912. Sort an Array

#leetcode/array #leetcode/divide-and-conquer #leetcode/heap #leetcode/sorting

Question

Given an array of integers nums, sort the array in ascending order and return it.
You must solve the problem without using any built-in functions in O(n log n) time complexity and with the smallest space complexity possible.
Example 1:

Input: nums = [5,2,3,1]
Output: [1,2,3,5]
Explanation: After sorting the array, the positions of some numbers are not changed (for example, 2 and 3), while the positions of other numbers are changed (for example, 1 and 5).

Example 2:

Input: nums = [5,1,1,2,0,0]
Output: [0,0,1,1,2,5]
Explanation: Note that the values of nums are not necessarily unique.

Constraints:

1 <= nums.length <= 5 * 10^4
-5 * 10^4 <= nums[i] <= 5 * 10^4

Solutions

This question requires you to design a sorting that time complexity is less than O(nLogn).
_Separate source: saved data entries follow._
{"compound": "PbCdSSe", "space_group": "R3m", "system": "neutral Pb vacancy, 28-atom cell", "method": "rVV10", "remark": "doubtful", "net spin moment of the cell [μB]": 0.162, "largest spin moment on one atom [μB]": 0.017}
{"compound": "trigonal Cd4Hg2SSe5", "space_group": "P3m1", "system": "v_Cd^{0} (site 4 of 4), 36-atom cell", "method": "DFT-LDA", "remark": "doubtful", "net spin moment of the cell [μB]": 0.203, "largest spin moment on one atom [μB]": 0.028}
{"compound": "high-pressure rhombohedral KO3Cl", "system": "Sr_K, 1 in 7", "method": "GGA-PBEsol", "remark": "doubtful", "net spin moment of the cell [μB]": 0.998}
{"compound": "NiAs-type MnSe", "system": "Au_Mn, 1 in 18", "method": "DFT-LDA", "remark": "doubtful: the moment doesn't fit the electron count, so bands are partly filled on this k-mesh", "net spin moment of the cell [μB]": 4.113, "largest spin moment on one atom [μB]": 4.200}
{"compound": "tetragonal ordered NaMnAs0.5Sb0.5", "space_group": "P4mm", "system": "Pb_As, 1 in 4", "method": "GGA-PBEsol", "remark": "doubtful", "net spin moment of the cell [μB]": 0.187, "largest spin moment on one atom [μB]": 3.447}
{"compound": "Hf2Sn6PS15", "space_group": "C2/m", "system": "middle pair", "method": "AM05", "net spin moment of the cell [μB]": 2, "largest spin moment on one atom [μB]": 0.245}
{"compound": "orthorhombic ordered Zr1.5Hf1.5N4", "space_group": "Imm2", "system": "v_Zr^{0} (6-fold site), 28-atom cell", "method": "BLYP", "remark": "doubtful", "net spin moment of the cell [μB]": 1.988}
{"compound": "tetragonal HfGeO4", "space_group": "I41/a", "system": "vanadium replacing hafnium, 1 in 4", "method": "GGA-PBEsol", "net spin moment of the cell [μB]": 1, "largest spin moment on one atom [μB]": 0.996}
{"compound": "zinc-blende Si0.5Ge0.5", "space_group": "F-43m", "system": "v_Si^{0}, 54-atom cell", "method": "AM05", "remark": "doubtful", "net spin moment of the cell [μB]": 0.028}
{"compound": "rhombohedral ordered In0.75Ga0.25Se0.5S0.5", "space_group": "R3m", "system": "v_In^{0} (next to 1 Ga and 3 S), 32-atom cell", "method": "DFT-LDA", "remark": "doubtful", "net spin moment of the cell [μB]": 0.300, "largest spin moment on one atom [μB]": 0.045}
{"compound": "tetragonal ordered Hf0.5Zr0.5O2", "space_group": "P-4m2", "system": "La_Hf, 1 in 4", "method": "RPBE", "remark": "doubtful: the run may have ended in a false, metastable or unconverged electronic or spin state", "net spin moment of the cell [μB]": 0.000, "largest spin moment on one atom [μB]": 0.000}
{"compound": "orthorhombic Na4Li2MnBrCl7", "space_group": "Pmm2", "system": "far pair", "method": "r2SCAN meta-GGA", "net spin moment of the cell [μB]": 10, "largest spin moment on one atom [μB]": 4.459}
{"compound": "orthorhombic Cd2SnO4", "space_group": "Pbam", "system": "v_Cd^{0}, 28-atom cell", "method": "vdW-DF-cx", "net spin moment of the cell [μB]": 1.995, "largest spin moment on one atom [μB]": 0.286}
{"compound": "orthorhombic ordered Hf0.25Zr0.75O2", "space_group": "Pmm2", "system": "vanadium replacing zirconium (site 2 of 2), 1 in 12", "method": "GGA-PBE", "net spin moment of the cell [μB]": 1}
{"compound": "B20 CoSi", "system": "Al_Si, 12.5% Al", "method": "GGA-PBEsol", "remark": "doubtful: the moment doesn't fit the electron count, so bands are partly filled on this k-mesh", "net spin moment of the cell [μB]": 0.598, "largest spin moment on one atom [μB]": 0.112}
{"compound": "SnSSe", "space_group": "P3m1", "system": "P substituting for Se (site 2 of 3), 1 in 12", "method": "LAK", "remark": "doubtful: the moment doesn't fit the electron count, so bands are partly filled on this k-mesh", "net spin moment of the cell [μB]": 0.778, "largest spin moment on one atom [μB]": 0.147}
{"compound": "cotunnite-type SnCl2", "space_group": "Pnma", "system": "Ga substituting for Sn, 1 in 8", "method": "r²SCAN+rVV10", "net spin moment of the cell [μB]": 1, "largest spin moment on one atom [μB]": 0.414}
{"compound": "GaIn3N4", "space_group": "P-43m", "system": "neutral In vacancy, 32-atom cell", "method": "GGA-PBEsol", "net spin moment of the cell [μB]": 3.072, "largest spin moment on one atom [μB]": 0.700}
{"compound": "4H-ZnS", "space_group": "P63mc", "system": "In_Zn (site 2 of 2), 6.25% In", "method": "r2SCAN meta-GGA", "remark": "doubtful: the moment doesn't fit the electron count, so bands are partly filled on this k-mesh", "net spin moment of the cell [μB]": 0.667, "largest spin moment on one atom [μB]": 0.127}
{"compound": "Sb2S3", "system": "Sn_Sb (3-fold site) in a sheet, 1 in 12", "method": "HSE06 hybrid DFT", "remark": "doubtful", "net spin moment of the cell [μB]": 1}
{"compound": "tetragonal SrCrO2", "space_group": "P4/mmm", "system": "Au_Cr, 1 in 8", "method": "GGA-PBE", "remark": "doubtful: the moment doesn't fit the electron count, so bands are partly filled on this k-mesh", "net spin moment of the cell [μB]": 3.742, "largest spin moment on one atom [μB]": 3.006}
{"compound": "cubic C", "space_group": "Fd-3m", "system": "B_C, 1 in 32", "method": "r2SCAN meta-GGA", "remark": "doubtful", "net spin moment of the cell [μB]": 0.338, "largest spin moment on one atom [μB]": 0.027}
{"compound": "monoclinic ordered Ge0.5Si0.5O2", "space_group": "P21", "system": "v_Si^{0}, 24-atom cell", "method": "GGA-PBE", "net spin moment of the cell [μB]": 4, "largest spin moment on one atom [μB]": 0.799}
{"compound": "orthorhombic LiP5", "space_group": "Pna21", "system": "Ge_P (site 5 of 5), 1 in 20", "method": "mBJ", "net spin moment of the cell [μB]": 1, "largest spin moment on one atom [μB]": 0.309}
{"compound": "Sr2GaVO6", "space_group": "Fm-3m", "system": "F substituting for O, 1 in 24", "method": "GGA-PBE", "net spin moment of the cell [μB]": 1, "largest spin moment on one atom [μB]": 0.241}
{"compound": "Ge3Si3N8", "space_group": "P-6", "system": "neutral N-on-Si antisite, 28-atom cell", "method": "GGA-PBE", "remark": "doubtful", "net spin moment of the cell [μB]": 0.499, "largest spin moment on one atom [μB]": 0.141}
{"compound": "BN", "space_group": "Fmm2", "system": "neutral N vacancy, 24-atom cell", "method": "TASK", "net spin moment of the cell [μB]": 1, "largest spin moment on one atom [μB]": 0.049}
{"compound": "tetragonal ordered Hf0.75Zr0.25O2", "space_group": "I-42m", "system": "v_Hf^{0} (site 2 of 2), 24-atom cell", "method": "vdW-DF-cx", "net spin moment of the cell [μB]": 4, "largest spin moment on one atom [μB]": 0.612}
{"compound": "trigonal Sc2InN3", "space_group": "P-3m1", "system": "Ge_In, under +3% of biaxial strain in the (0001) plane ({111} on the underlying cubic axes), 1 in 4", "method": "DFT-LDA", "remark": "doubtful", "net spin moment of the cell [μB]": 0.328, "largest spin moment on one atom [μB]": 0.052}
{"compound": "rhombohedral ordered Mg0.5Cd0.5SnO3", "space_group": "R3", "system": "Al_Sn (site 1 of 2), 1 in 8", "method": "vdW-DF2", "net spin moment of the cell [μB]": 1, "largest spin moment on one atom [μB]": 0.108}
{"compound": "K2Sb2Al2O7", "space_group": "P-3m1", "system": "Si substituting for Sb, 1 in 4", "method": "GGA-PBE", "net spin moment of the cell [μB]": 1, "largest spin moment on one atom [μB]": 0.087}
{"compound": "ordered SbSBr0.5I0.5", "system": "Se_I in a sheet, 16.7% Se", "method": "GGA-PBEsol", "net spin moment of the cell [μB]": 1, "largest spin moment on one atom [μB]": 0.215}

If you choose quick sort and use the regular "last one" pivot point selection. You'll touch the time limitation.

Approach 1 :
lomuto partition + quick sort -> less efficient

// this function defines :
// [left, i) <= pivot
// [i, j] > pivot
// [j, right) not yet processed
int lomuto (vector<int>& nums, int left, int right) {
	// use the last one as the pivot
	int pivot = nums[right];
	int i = left;
	// j need to skip right index because it has been use as pivot
	for (int j = left; j < right; ++j) {
		if (nums[j] < pivot) {
			swap(nums[i], nums[j]);
			++i;
		}
	}
	// when j reach the end, i is larger than pivot. it need to swap with the pivot
	swap(nums[i], nums[right]);
	// i is the location where the pivot at. (original at the last index)
	return i;
}

void quickSort(vector<int>& nums, int left, int right) {
	if (left >= right) return;
	int pivot = lomuto(nums, left, right);
	// pivot is already at the position where :
	
	// [left, pivot) all elements are smaller than pivot
	quickSort(nums, left, pivot - 1);
	// (pivot, right] all elements are larger than pivot.
	quickSort(nums, pivot + 1, right);
}

vector<int> sortArray(vector<int>& nums) {
	int m = static_cast<int>(nums.size());
	if (m == 0) return nums;
	int start = 0;
	int end = m - 1;
	quickSort(nums, start, end);
	return nums;
}

Approach 2 : use hoare partition , much efficient than lomuto 👍🏻

// range definition:
// all elements in [left, pivot] are smaller than all elements in (pivot, right]
int hoare (vector<int>& nums, int left, int right) {
	// select middle as pivot
	int pivot = nums[left + (right - left) / 2];
	while (true) {
		// find the left most value that larget than pivot
		do {
			++left;
		} while (nums[left] < pivot);
		// find the right most value that smaller than pivot
		do {
			--right;
		} while (nums[right] > pivot);
		// if left >= right, then all element are larget than pivot in the right side.
		if (left >= right) return right;
		swap(nums[left], nums[right]);
	}
}

void quickSort(vector<int>& nums, int left, int right) {
	if (left >= right) return;
	int pivot = hoare(nums, left, right);
	quickSort(nums, left, pivot);
	quickSort(nums, pivot + 1, right);
}
vector<int> sortArray(vector<int>& nums) {
	int m = static_cast<int>(nums.size());
	int start = 0;
	int end = m - 1;
	if (m == 0) return nums; // early return when there's no elements 
	quickSort(nums, start, end);
	// nums has already in-places sorted. return it
	return nums;
}